Passage
Re: [PATCH] mm: stop kswapd's infinite loop at high order allocation

linux-mm.kvack.org archive mirror
 help / color / mirror / Atom feed

From: "wassim dagash" <wassim.dagash@gmail.com>
To: Mel Gorman <mel@csn.ul.ie>
Cc: KOSAKI Motohiro <kosaki.motohiro@jp.fujitsu.com>,
	LKML <linux-kernel@vger.kernel.org>,
	linux-mm <linux-mm@kvack.org>,
	Andrew Morton <akpm@linux-foundation.org>,
	Nick Piggin <npiggin@suse.de>
Subject: Re: [PATCH] mm: stop kswapd's infinite loop at high order allocation
Date: Wed, 31 Dec 2008 14:24:21 +0200	[thread overview]
Message-ID: <cb94e63d0812310424t7f8c63a9k49deaeb0565836ae@mail.gmail.com> (raw)
In-Reply-To: <20081231120554.GC20534@csn.ul.ie>

On Wed, Dec 31, 2008 at 2:05 PM, Mel Gorman <mel@csn.ul.ie> wrote:
> On Wed, Dec 31, 2008 at 10:59:58AM +0200, wassim dagash wrote:
>> Hi ,
>> Thank you all for reviewing.
>> Why don't we implement a solution where the order is defined per zone?
>
> kswapd is scanning trying to balance the whole system, not just one of
> the zones. You don't know which of the zones would be the best to
> rebalance and glancing through your path, the zone that would be
> balanced is the last zone in the zonelist. i.e. kswapd will try to
> rebalance the least-preferred zone to be used by the calling process.
>

You are right, but what is meant by 'order per zone' is that we will
balance all zones to kswapd_max_order which is the highest order from
which allocation was done on that zone.
What I tried to re-balance is the zone for which the allocation was
made, the other zones are fallback to that allocation ( correct me if
I'm wrong). As I understood from documentation, the first zone on the
list is the zone for which the allocation was made.

>> I implemented such a solution for my kernel (2.6.18) and tested it, it
>> worked fine for me. Attached a patch with a solution for 2.6.28
>> (compile tested only).
>>
>
> One big one;
>
> zone_watermark_ok() now always calculates order based on
> zone->kswapd_max_order. This means that a process that wants an order-0 page
> may check watermarks at order-10 because some other process overwrote the
> zone value. That is unfair.
>

This can be fixed by differing re-balance and allocation.

> One less obvious one;
>
> You add a field that is written often beside a field that is read-mostly
> in struct zone. This results in poorer cache behaviour. It's easily
> fixed though.
>

Sorry, but I'm very new to kernel programming, I read your book (and
other books) in order to figure out why KSWAPD loops in an endless
loop :)

I just wanted to understand why 'kswapd_max_order' was implemented
'per node' and not 'per zone' ? Is there a reason?

Thanks,

>> On Wed, Dec 31, 2008 at 6:54 AM, KOSAKI Motohiro
>> <kosaki.motohiro@jp.fujitsu.com> wrote:
>> > Hi
>> >
>> > thank you for reviewing.

Try it
According to the kswapd email thread, on which kernel version did wassim dagash implement and test the per-zone order solution?

Excerpted data
[2.56, 2.56], "strain_along_the_growth_percent": -1.34, "mean_bonds_A": {"Nb–O": 2.011}, "mean_B_O_B_angles_degrees": {"in the plane": 165.7, "across the plane": 157.9}, "electronic_permittivity_r2scan": 7.09, "share_of_exact_exchange": 0.141, "orbitals_of_the_edges_r2scan": {"valence": {"O 2p": 0.619, "Ag 4d": 0.38}, "conduction": {"Nb 4d": 0.999}}, "gap_eV": {"r²SCAN": 1.506, "HSE06": 2.459, "dielectric-dependent hybrid": 2.301, "that hybrid with spin–orbit coupling": 2.216}, "structure_before_relaxing_A": {"symbols": ["O", "O", "O", "O", "O", "O", "O", "O", "O", "O", "O", "O", "Nb", "Nb", "Nb", "Nb", "Ag", "Ag", "Ag", "Ag"], "cell": [[5.697, 0.0, 0.0], [0.0, 5.697, 0.0], [0.0, 0.0, 7.737919]], "positions": [[1.281825, 1.566675, -0.193447], [4.130325, 1.281825, 0.193447], [1.566675, 4.415175, -0.193447], [4.415175, 4.130325, 0.193447], [0.284852, 0.0, 1.93448], [2.563648, 2.8485, 1.93448], [1.281825, 1.566675, 4.062406], [4.130325, 1.281825, 3.675513], [1.566675, 4.415175, 4.062406], [4.415175, 4.130325, 3.675513], [-0.284852, 0.0, 5.803439], [3.133352, 2.8485, 5.803439], [0.0, 0.0, 0.0], [2.8485, 2.8485, 0.0], [0.0, 0.0, 3.86896], [2.8485, 2.8485, 3.86896], [2.8485, 0.0, 1.93448], [0.0, 2.8485, 1.93448], [2.8485, 0.0, 5.803439], [0.0, 2.8485, 5.803439]]}, "structure_after_relaxing_A": {"symbols": ["O", "O", "O", "O", "O", "O", "O", "O", "O", "O", "O", "O", "Nb", "Nb", "Nb", "Nb", "Ag", "Ag", "Ag", "Ag"], "cell": [[5.697, 0.0, 0.0], [0.0, 5.697, 0.0], [0.0, 0.0, 7.750402]], "positions": [[1.424525, 1.423997, 7.498504], [4.273025, 1.424503, 0.251898], [1.423975, 4.272497, 7.498504], [4.272475, 4.273003, 0.251898], [0.377538, -0.000162, 1.9376], [2.470962, 2.848338, 1.9376], [1.424525, 1.423997, 4.127099], [4.273025, 1.424503, 3.623303], [1.423975, 4.272497, 4.127099], [4.272475, 4.273003, 3.623303], [5.319462, 0.000162, 5.812801], [3.226038, 2.848662, 5.812801], [0.0, -0.0, -0.0], [2.8485, 2.8485, -0.0], [0.0, -0.0, 3.875201], [2.8485, 2.8485, 3.875201], [2.875393, -0.0, 1.9376], [-0.026893, 2.8485, 1.9376], [2.821607, 0.0, 5.812801], [0.026893, 2.8485, 5.812801]]}}, {"material": "BiScO₃", "is_an_ordered_model_of_an_alloy": false, "strains_along_the_cell_vectors_in_the_plane_percent": [0.0, 0.0], "principal_strains_in_the_plane_percent": [0.0, 0.0], "strain_along_the_growth_percent": -0.16, "mean_bonds_A": {"Sc–O": 2.121}, "mean_B_O_B_angles_degrees": {"in the plane": 143.6, "across the plane": 142.8}, "electronic_permittivity_r2scan": 6.05, "share_of_exact_exchange": 0.165, "orbitals_of_the_edges_r2scan": {"valence": {"O 2p": 0.789, "Sc 4s": 0.006, "Sc 3d": 0.02, "Bi 6s": 0.156, "Bi 6p": 0.023}, "conduction": {"O 2s": 0.134, "O 2p": 0.118, "Sc 3s": 0.005, "Sc 4s": 0.014, "Sc 3d": 0.204, "Bi 6p": 0.523}}, "gap_eV": {"r²SCAN": 3.247, "HSE06": 3.88, "dielectric-dependent hybrid": 3.983, "that hybrid with spin–orbit coupling": 3.488}, "structure_before_relaxing_A": {"symbols": ["O", "O", "O", "O", "O", "O", "O", "O", "O", "O", "O", "O", "Sc", "Sc", "Sc", "Sc", "Bi", "Bi", "Bi", "Bi"], "cell": [[5.697, 0.0, 0.0], [0.0, 5.697, 0.0], [0.0, 0.0, 8.057]], "positions": [[1.281825, 1.566675, -0.201419], [4.130325, 1.281825, 0.201419], [1.566675, 4.415175, -0.201419], [4.415175, 4.130325, 0.201419], [0.284858, 0.0, 2.01425], [2.563642, 2.8485, 2.01425], [1.281825, 1.566675, 4.229919], [4.130325, 1.281825, 3.827081], [1.566675, 4.415175, 4.229919], [4.415175, 4.130325, 3.827081], [-0.284858, 0.0, 6.04275], [3.133358, 2.8485, 6.04275], [0.0, 0.0, 0.0], [2.8485, 2.8485, 0.0], [0.0, 0.0, 4.0285], [2.8485, 2.8485, 4.0285], [2.8485, 0.0, 2.01425], [0.0, 2.8485, 2.01425], [2.8485, 0.0, 6.04275], [0.0, 2.8485, 6.04275]]}, "structure_after_relaxing_A": {"symbols": ["O", "O", "O", "O", "O", "O", "O", "O", "O", "O", "O", "O", "Sc", "Sc", "Sc", "Sc", "Bi", "Bi", "Bi", "Bi"], "cell": [[5.697, 0.0, 0.0], [0.0, 5.697, 0.0], [0.0, 0.0, 8.04404]], "positions": [[1.068985, 1.7568, 7.595729], [3.917485, 1.0917, 0.448311], [1.779515, 4.6053, 7.595729], [4.628015, 3.9402, 0.448311], [0.65418, 0.176827, 2.01101], [2.19432, 3.025327, 2.01101], [1.068985, 1.7568, 4.470331], [3.917485, 1.0917, 3.573709], [1.779515, 4.6053, 4.470331], [4.628015, 3.9402, 3.573709], [5.04282, -0.176827, 6.03303], [3.50268, 2.671673, 6.03303], [0.0, -0.0, -0.0], [2.8485, 2.8485, -0.0], [0.0, -0.0, 4.02202], [2.8485, 2.8485, 4.02202], [2.891847, -0.20082, 2.01101], [-0.043347, 2.64768, 2.01101], [2.805153, 0.20082, 6.03303], [0.043347, 3.04932, 6.03303]]}}], "superlattice": {"thicknesses_A": {"AgNbO₃": 21.3, "BiScO₃": 26.1}, "atoms_held": [1, 3, 6, 8, 11, 14, 17, 20, 23, 26, 29, 31, 34, 36, 39, 42, 45, 48, 51, 53, 56, 59, 63, 66, 70, 73, 76, 79, 82, 85, 89, 92, 95, 98, 102, 105, 108, 111, 115, 118], "structure_before_relaxing_A": {"symbols": ["O", "O", "O", "O", "O", "O", "O", "O", "O", "O", "O", "O", "O", "O", "O", "O", "O", "O", "O", "O", "O", "O", "O", "O", "O", "O", "O", "O", "O", "O", "O", "O", "O", "Nb", "Nb", "Nb", "Nb", "Nb", "Nb", "Nb", "Nb", "Nb", "Nb", "Nb", "Ag", "Ag", "Ag", "Ag", "Ag", "Ag", "Ag", "Ag", "Ag", "Ag", "Ag", "O", "O", "O", "O", "O", "O", "O", "O", "O", "O", "O", "O", "O", "O", "O", "O", "O", "O", "O", "O", "O", "O", "O", "O", "O", "O", "O", "O", "O", "O", "O", "O", "O", "O", "O", "O", "O", "O", "O", "Sc", "Sc", "Sc", "Sc", "Sc", "Sc", "Sc", "Sc", "Sc", "Sc", "Sc", "Sc", "Sc", "Bi", "Bi", "Bi", "Bi", "Bi", "Bi", "Bi", "Bi", "Bi", "Bi", "Bi", "Bi", "Bi"], "cell": [[5.697, 0.0, 0.0], [0.0, 5.697, 0.0], [0.0, 0.0, 47.456736]], "positions": [[1.424525, 1.423997, 47.204838], [1.424525, 1.423997, 7.498504], [1.424525, 1.423997, 15.248906], [4.273025, 1.424503, 8.0023], [4.273025, 1.424503, 15.752702], [1.423975, 4.272497, 47.204838], [1.423975, 4.272497, 7.498504], [1.423975, 4.272497, 15.248906], [4.272475, 4.273003, 8.0023], [4.272475, 4.273003, 15.752702], [0.377538, 5.696838, 1.9376], [0.377538, 5.696838, 9.688002], [0.377538, 5.696838, 17.438404], 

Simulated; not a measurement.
{"material": "amorphous SiO₂/largely crystalline HfO₂ with an oxide layer of 75% Li and 25% Ba", "family": "dipole layers between amorphous silica and largely crystalline hafnia", "design": {"dopant": "Li", "codopant": "Ba", "share": 25}, "added_cations_1e14_per_cm2": {"Ba": 1.81, "Li": 5.44}, "method": "Learned potentials made this structure. NEP89 quenched the two films, and PET-MAD relaxed them, and then, with every mass set to 25 u, melted the middle of the stack at 5000 K, held it at 3200 K for 4.5 ps, cooled it to 1400 K in 9 ps and then to 100 K, and relaxed it. r²SCAN at 500 eV (PAW, Γ point, dipole correction) then relaxed it for up to 12 steps, towards 0.12 eV/Å. Atoms tagged 0 stayed where the potentials put them, and those tagged 2 moved as one body. The undoped stacks' and crystalline oxides' values were calculated beforehand in the DFT code, with the same PAW files. A threshold shift is the vacuum step of a blank, which is the same stack with a layer of HfO₂, less this stack's.", "check_against_measurements": "This method missed its check: for six elements, differences between mean shifts were 0.32 V off, where 0.25 was allowed and predicting no change gives 0.44. That supports a large change's direction, and not its size. The other quantities are unchecked. No measured shift was compared for Ba. No measured shift was compared for Li.", "limits": "There is no silicon channel, gate metal or fixed charge, and the layer was put at the interface by hand. The potentials have no explicit long-range electrostatics. PET-MAD's energies favour large dipoles more than r²SCAN's do, so it probably exaggerates differences between layers. The slab's free faces can set its gap. The melt's height is fixed by an assumed volume for each oxide, which the added thickness mostly repeats.", "note": "This is one small glass. Its step scatters from glass to glass by 0.6 to 1.2 V, depending on the layer, so only the mean of many is a prediction. A state's shares are as the DFT code divides it among the atoms, and another division would give other shares.", "zero_of_the_shifts": "The blank only adds HfO₂ to HfO₂, which should shift nothing, yet its vacuum step lies 0.26 ± 0.05 V from that of the stack with no layer, for an unknown cause. So the zero of these shifts is unsure by about that much, and those from the blank were mostly more negative than the measured ones.", "threshold_shift_of_all_cells_V": {"mean": -1.077, "standard_error": 0.077, "cells": 126, "mean_from_the_stack_with_no_layer": -0.805}, "r2SCAN": {"vacuum_step_hafnia_less_silica_eV": 0.719, "slab_gap_eV": 3.563, "highest_filled_state_shares": {"O": 0.95, "Si": 0.0, "Hf": 0.04, "Li": 0.0, "Ba": 0.0}, "lowest_empty_state_shares": {"O": 0.68, "Si": 0.26, "Hf": 0.0, "Li": 0.04, "Ba": 0.01}, "threshold_shift_V": -1.726, "largest_force_left_eV_per_angstrom": 0.273, "dopants": {"Ba": {"effective_coordination_number": 5.63, "oxygen_bond_angstrom": 2.697, "share_of_its_oxygens_on_Si": 0.67, "share_of_its_oxygens_on_Hf": 0.58}, "Li": {"effective_coordination_number": 2.85, "oxygen_bond_angstrom": 1.926, "share_of_its_oxygens_on_Si": 0.69, "share_of_its_oxygens_on_Hf": 0.5}}, "Si_O_Si_bridges": 42, "oxygens_on_one_Si": 12, "O_O_bonds": 0}, "structure_from_the_learned_potentials": {"cell_angstrom": [10.5, 10.5, 28.0], "elements": "O Si O Si O O O O O O Si O Si O O O O Si O Si O O O Si O O Si O O O O Si Si Si O O Si O Si O O O O O O O Si Si Si O Si O Si Si O Si O O O O Si O Si Si O O O O O O Si O O Hf O O Hf Hf Hf Hf O Hf O O Hf O Hf Hf Hf Hf O Hf O O O Hf O O Hf Hf O O O O O O O O O O O Hf Hf O O O O O Hf O Hf Hf O Hf Hf O O O Hf O O O O O O O Hf O O O O O O O Li Li Ba O O Li Ba O O Li O Li Li", "tags": "0111001110100100101001000110011000001110001100011101000001111011111110112112122221121222211112211221122221221212112122212112111222211211111212111111111111111", "positions_angstrom": [[3.092, 1.121, 7.784], [8.599, 8.554, 11.029], [4.819, 6.334, 10.357], [5.375, 8.58, 14.006], [2.183, 6.984, 5.993], [3.866, 6.94, 8.033], [0.021, 3.919, 9.731], [9.654, 8.41, 9.738], [1.972, 2.357, 9.715], [9.058, 6.115, 8.702], [2.759, 9.664, 11.078], [5.565, 9.463, 7.626], [1.804, 0.98, 8.749], [0.295, 6.354, 10.77], [3.583, 2.873, 5.97], [0.832, 9.074, 6.631], [7.887, 7.019, 11.401], [8.568, 6.41, 7.192], [1.934, 10.187, 9.696], [7.041, 9.083, 8.187], [3.903, 4.361, 8.267], [1.955, 8.3, 11.516], [1.005, 6.893, 8.304], [4.42, 4.039, 6.753], [9.868, 6.897, 6.302], [4.212, 9.338, 10.436], [8.811, 1.164, 11.947], [9.535, 0.22, 5.623], [8.294, 2.97, 8.252], [10.219, 1.213, 12.758], [2.931, 0.169, 12.288], [8.001, 0.454, 6.156], [0.483, 0.132, 6.358], [3.167, 1.306, 6.179], [6.786, 10.088, 5.418], [8.024, 4.979, 6.569], [2.079, 5.056, 13.193], [6.155, 5.083, 12.093], [7.742, 5.368, 11.725], [7.524, 7.674, 7.433], [7.779, 2.079, 5.977], [0.487, 0.898, 7.805], [7.11, 8.882, 9.787], [8.59, 4.863, 12.986], [7.997, 10.326, 7.685], [5.934, 3.531, 6.959], [3.774, 6.914, 6.389], [8.99, 3.326, 9.723], [1.562, 3.863, 10.336], [3.907, 8.434, 14.614], [7.532, 3.424, 6.901], [3.604, 5.544, 12.742], [3.947, 5.738, 9.14], [5.308, 9.598, 6.028], [4.627, 8.132, 5.677], [0.841, 7.464, 6.78], [4.285, 0.281, 5.611], [8.986, 1.892, 10.489], [7.653, 2.033, 12.738], [5.366, 7.573, 12.596], [10.285, 1.639, 14.365], [4.343, 5.45, 5.925], [10.27, 6.939, 9.38], [4.924, 6.113, 12.044], [8.018, 4.408, 10.442], [1.106, 6.407, 13.184], [1.62, 3.986, 11.999], [2.558, 5.152, 9.94], [8.314, 10.108, 11.613], [1.712, 0.873, 5.546], [0.697, 7.402, 11.959], [5.836, 10.066, 13.61], [3.681, 2.936, 20.575], [6.63, 8.004, 17.13], [2.637, 9.851, 16.974], [8.882, 8.182, 22.53], [1.256, 8.172, 17.432], [10.178, 2.931, 22.158], [2.267, 8.184, 21.057], [4.93, 2.932, 22.16], [6.402, 9.932, 20.768], [6.385, 4.596, 16.965], [7.722, 9.676, 16.857], [8.931, 6.431, 20.572], [9.002, 9.947, 18.354], [8.881, 1.184, 22.53], [10.178, 6.431, 22.158], [10.18, 9.93, 22.159], [7.515, 1.182, 21.054], [1.423, 4.841, 16.946], [2.546, 8.13, 18.984], [3.9, 2.942, 18.336], [4.936, 1.21, 18.284], [8.93, 9.93, 20.573], [3.632, 8.184, 22.533], [8.095, 3.244, 14.454], [0.126, 6.544, 16.718], [3.632, 4.688, 22.534], [2.266, 4.685, 21.058], [3.981, 6.404, 18.464], [10.104, 3.28, 14.574], [0.823, 4.682, 22.58], [3.632, 1.185, 22.532], [8.882, 4.683, 22.531], [1.153, 6.434, 20.769], [7.902, 3.141, 16.669], [8.932, 2.932, 20.572], [6.075, 8.181, 22.578], [0.078, 9.751, 16.94], [6.404, 2.931, 20.769], [2.216, 2.896, 16.948], [4.93, 9.931, 22.159], [1.334, 0.958, 17.082], [7.768, 8.124, 18.909], [6.074, 1.181, 22.581], [5.039, 4.649, 18.739], [1.153, 2.932, 20.771], [1.153, 9.934, 20.77], [7.516, 4.682, 21.054], [6.808, 4.651, 14.984], [2.265, 1.183, 21.058], [9.213, 6.309, 18.435], [7.887, 6.399, 16.939], [7.515, 8.182, 21.055], [3.923, 10.081, 18.537], [2.475, 4.806, 18.753], [7.85, 1.137, 18.97], [3.681, 9.933, 20.574], [4.929, 6.431, 22.158], [6.402, 6.431, 20.768], [3.682, 6.434, 20.574], [7.774, 4.672, 18.897], [5.268, 6.371, 16.839], [0.824, 8.182, 22.582], [2.626, 6.549, 16.896], [6.555, 8.039, 15.017], [8.835, 2.859, 18.414], [4.81, 3.397, 16.567], [10.209, 1.4, 18.125], [0.824, 1.181, 22.582], [10.274, 4.457, 18.101], [6.074, 4.68, 22.58], [5.038, 8.388, 18.328], [2.441, 1.143, 18.915], [3.874, 6.799, 15.493], [2.849, 9.956, 14.056], [8.92, 6.84, 14.564], [1.145, 1.101, 15.044], [8.828, 1.198, 14.946], [5.63, 8.234, 10.755], [5.37, 0.985, 11.739], [2.174, 4.612, 14.744], [10.278, 8.075, 18.773], [3.918, 9.104, 8.694], [9.855, 8.253, 12.296], [7.456, 10.434, 15.116], [3.372, 3.262, 15.393]]}, "structure_after_r2SCAN": {"cell_angstrom": [10.5, 10.5, 28.0], "elements": "O Si O Si O O O O O O Si O Si O O O O Si O Si O O O Si O O Si O O O O Si Si Si O O Si O Si O O O O O O O Si Si Si O Si O Si Si O Si O O O O Si O Si Si O O O O O O Si O O Hf O O Hf Hf Hf Hf O Hf O O Hf O Hf Hf Hf Hf O Hf O O O Hf O O Hf Hf O O O O O O O O O O O Hf Hf O O O O O Hf O Hf Hf O Hf Hf O O O Hf O O O O O O O Hf O O O O O O O Li Li Ba O O Li Ba O O Li O Li Li", "tags": "0111001110100100101001000110011000001110001100011101000001111011111110112112122221121222211112211221122221221212112122212112111222211211111212111111111111111", "positions_angstrom": [[3.092, 1.121, 7.784], [8.713, 8.502, 11.051], [4.909, 6.232, 10.29], [5.16, 8.31, 13.905], [2.183, 6.984, 5.993], [3.866, 6.94, 8.033], [0.058, 3.915, 9.524], [9.709, 8.384, 9.731], [1.994, 2.358, 9.65], [9.058, 6.115, 8.702], [2.759, 9.63, 11.074], [5.565, 9.463, 7.626], [1.804, 0.98, 8.749], [0.28, 6.274, 10.76], [3.583, 2.873, 5.97], [0.832, 9.074, 6.631], [8.0, 7.006, 11.501], [8.568, 6.41, 7.192], [1.945, 10.184, 9.688], [7.041, 9.083, 8.187], [3.903, 4.361, 8.267], [2.062, 8.158, 11.352], [1.005, 6.893, 8.304], [4.42, 4.039, 6.753], [9.868, 6.897, 6.302], [4.254, 9.495, 10.462], [8.838, 1.122, 11.788], [9.535, 0.22, 5.623], [8.294, 2.97, 8.252], [10.235, 1.335, 12.584], [2.778, 0.04, 12.367], [8.001, 0.454, 6.156], [0.483, 0.132, 6.358], [3.167, 1.306, 6.179], [6.786, 10.088, 5.418], [8.024, 4.979, 6.569], [2.116, 4.847, 13.028], [6.249, 5.099, 12.074], [7.843, 5.345, 11.827], [7.524, 7.674, 7.433], [7.779, 2.079, 5.977], [0.487, 0.898, 7.805], [7.135, 8.824, 9.766], [8.581, 4.846, 13.172], [7.997, 10.326, 7.685], [5.934, 3.531, 6.959], [3.774, 6.914, 6.389], [9.046, 3.31, 9.685], [1.559, 3.861, 10.196], [3.672, 8.176, 14.451], [7.532, 3.424, 6.901], [3.67, 5.29, 12.614], [3.947, 5.738, 9.14], [5.308, 9.598, 6.028], [4.627, 8.132, 5.677], [0.841, 7.464, 6.78], [4.285, 0.281, 5.611], [9.084, 1.828, 10.338], [7.636, 1.982, 12.491], [5.174, 7.538, 12.393], [10.227, 1.322, 14.232], [4.343, 5.45, 5.925], [10.284, 6.904, 9.38], [4.947, 6.009, 11.957], [8.199, 4.383, 10.557], [1.269, 6.28, 13.106], [1.571, 3.876, 11.827], [2.54, 5.179, 9.894], [8.41, 10.039, 11.579], [1.712, 0.873, 5.546], [0.819, 7.301, 11.917], [5.804, 9.779, 13.742], [3.283, 2.137, 20.18], [6.249, 7.197, 16.792], [2.221, 9.061, 16.634], [8.483, 7.383, 22.135], [0.887, 7.38, 17.088], [9.78, 2.132, 21.763], [1.869, 7.384, 20.662], [4.532, 2.132, 21.764], [6.004, 9.132, 20.372], [5.94, 3.807, 16.592], [7.438, 8.871, 16.442], [8.532, 5.631, 20.177], [8.648, 9.172, 17.994], [8.483, 0.385, 22.134], [9.78, 5.632, 21.762], [9.781, 9.131, 21.764], [7.117, 0.382, 20.659], [0.953, 4.045, 16.456], [2.172, 7.334, 18.614], [3.494, 2.145, 17.957], [4.544, 0.402, 17.921], [8.532, 9.131, 20.177], [3.234, 7.385, 22.138], [8.02, 3.028, 14.269], [-0.286, 5.792, 16.342], [3.234, 3.889, 22.139], [1.868, 3.885, 20.663], [3.543, 5.587, 18.07], [10.194, 2.868, 14.886], [0.424, 3.882, 22.185], [3.234, 0.386, 22.137], [8.484, 3.884, 22.136], [0.755, 5.634, 20.374], [7.625, 2.544, 16.3], [8.534, 2.133, 20.176], [5.677, 7.382, 22.183], [-0.315, 8.945, 16.477], [6.005, 2.132, 20.374], [1.854, 2.122, 16.584], [4.531, 9.132, 21.764], [0.975, 0.179, 16.775], [7.38, 7.335, 18.517], [5.676, 0.382, 22.186], [4.65, 3.847, 18.329], [0.754, 2.133, 20.376], [0.755, 9.134, 20.375], [7.118, 3.882, 20.659], [6.25, 3.709, 14.54], [1.867, 0.384, 20.663], [8.814, 5.512, 18.032], [7.514, 5.614, 16.502], [7.117, 7.383, 20.66], [3.554, 9.273, 18.16], [2.085, 4.023, 18.33], [7.467, 0.359, 18.547], [3.283, 9.134, 20.179], [4.531, 5.632, 21.763], [6.004, 5.632, 20.372], [3.283, 5.635, 20.179], [7.374, 3.892, 18.515], [4.881, 5.589, 16.453], [0.426, 7.383, 22.187], [2.218, 5.822, 16.502], [6.182, 7.345, 14.727], [8.488, 2.1, 18.061], [4.46, 2.512, 16.199], [9.823, 0.583, 17.772], [0.426, 0.382, 22.187], [9.891, 3.691, 17.764], [5.676, 3.881, 22.185], [4.646, 7.595, 17.942], [2.058, 0.365, 18.538], [3.548, 6.372, 15.183], [2.477, 9.648, 14.066], [8.822, 7.271, 14.538], [0.958, 0.414, 14.739], [8.715, 0.849, 14.578], [5.615, 8.31, 10.73], [5.153, 1.071, 12.188], [2.119, 4.128, 14.448], [9.882, 7.312, 18.394], [3.926, 9.325, 8.718], [10.028, 8.227, 12.273], [7.152, 10.334, 15.142], [3.013, 2.554, 15.062]]}, "run_times": ["melt and quench of 2 cells with the learned potential PET-MAD, 64 runs (157 atoms): 1,957 to 4,808 s each on 4 vCPUs (AMD EPYC, Intel Xeon).", "r²SCAN relaxation, 126 runs (157 atoms): 85 to 944 s each on 16 vCPUs (AMD EPYC, Intel Xeon).", "HSE06 single point, 4 runs (157 atoms): 383 to 562 s each on 16 vCPUs (AMD EPYC)."]}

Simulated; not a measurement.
{"formula": "Ru2ZnGe", "space_group": "P4/mmm", "property": "band gap", "method": {"name": "HSE06, without phonons or spin–orbit coupling", "program": "dft", "known_error": "In our tests HSE06 closed several narrow gaps, of up to 0.3 eV, and an optical one of 0.75 eV. A zero can also be false where the real crystal has a lower symmetry."}, "caution": "The crystal's structure or ground state is in some doubt; see the notes after the results.", "structure": {"cell": {"a": 4.235, "c": 2.984}, "sites": [["Ru", "2e", 0, 0.5, 0.5], ["Zn", "1a", 0, 0, 0], ["Ge", "1c", 0.5, 0.5, 0]], "relaxed_in": "r²SCAN", "starting_structure": "a calculated one from the Alexandria database"}, "values": {"band_gap_eV": 0.0}, "ground_state": {"method": "r²SCAN", "program": "dft", "energy_above_hull_meV_per_atom": 75, "band_gap_eV": 0.0, "magnetic_order": "ferromagnetic"}, "notes_on_the_results": {"notes": ["Neither spin has a gap at the Fermi level in HSE06.", "The remaining notes are on the crystal's structure and ground state.", "Another structure of this formula, one built by analogy with a form of Ru₂BeGe, in space group Fm-3m, lies 30 meV per atom below the crystal.", "DFT often gives a metal weak moments that the real one lacks, so this one's may not be real.", "The ground state leaves out spin–orbit coupling, which is strong on Ru, and can change or remove the moments, and with them the order and any gap."]}, "run_times": {"this_property": ["HSE06 single point with band energies (4 atoms, 441 k-points, bands at 11 k-points, spin-polarised): 34 s on 16 vCPUs (Intel Xeon).", "HSE06 single point (4 atoms, 441 k-points, spin-polarised): 14 s on 16 vCPUs (Intel Xeon).", "Together these used 13 vCPU-minutes."]}}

Exercise output
2.6.18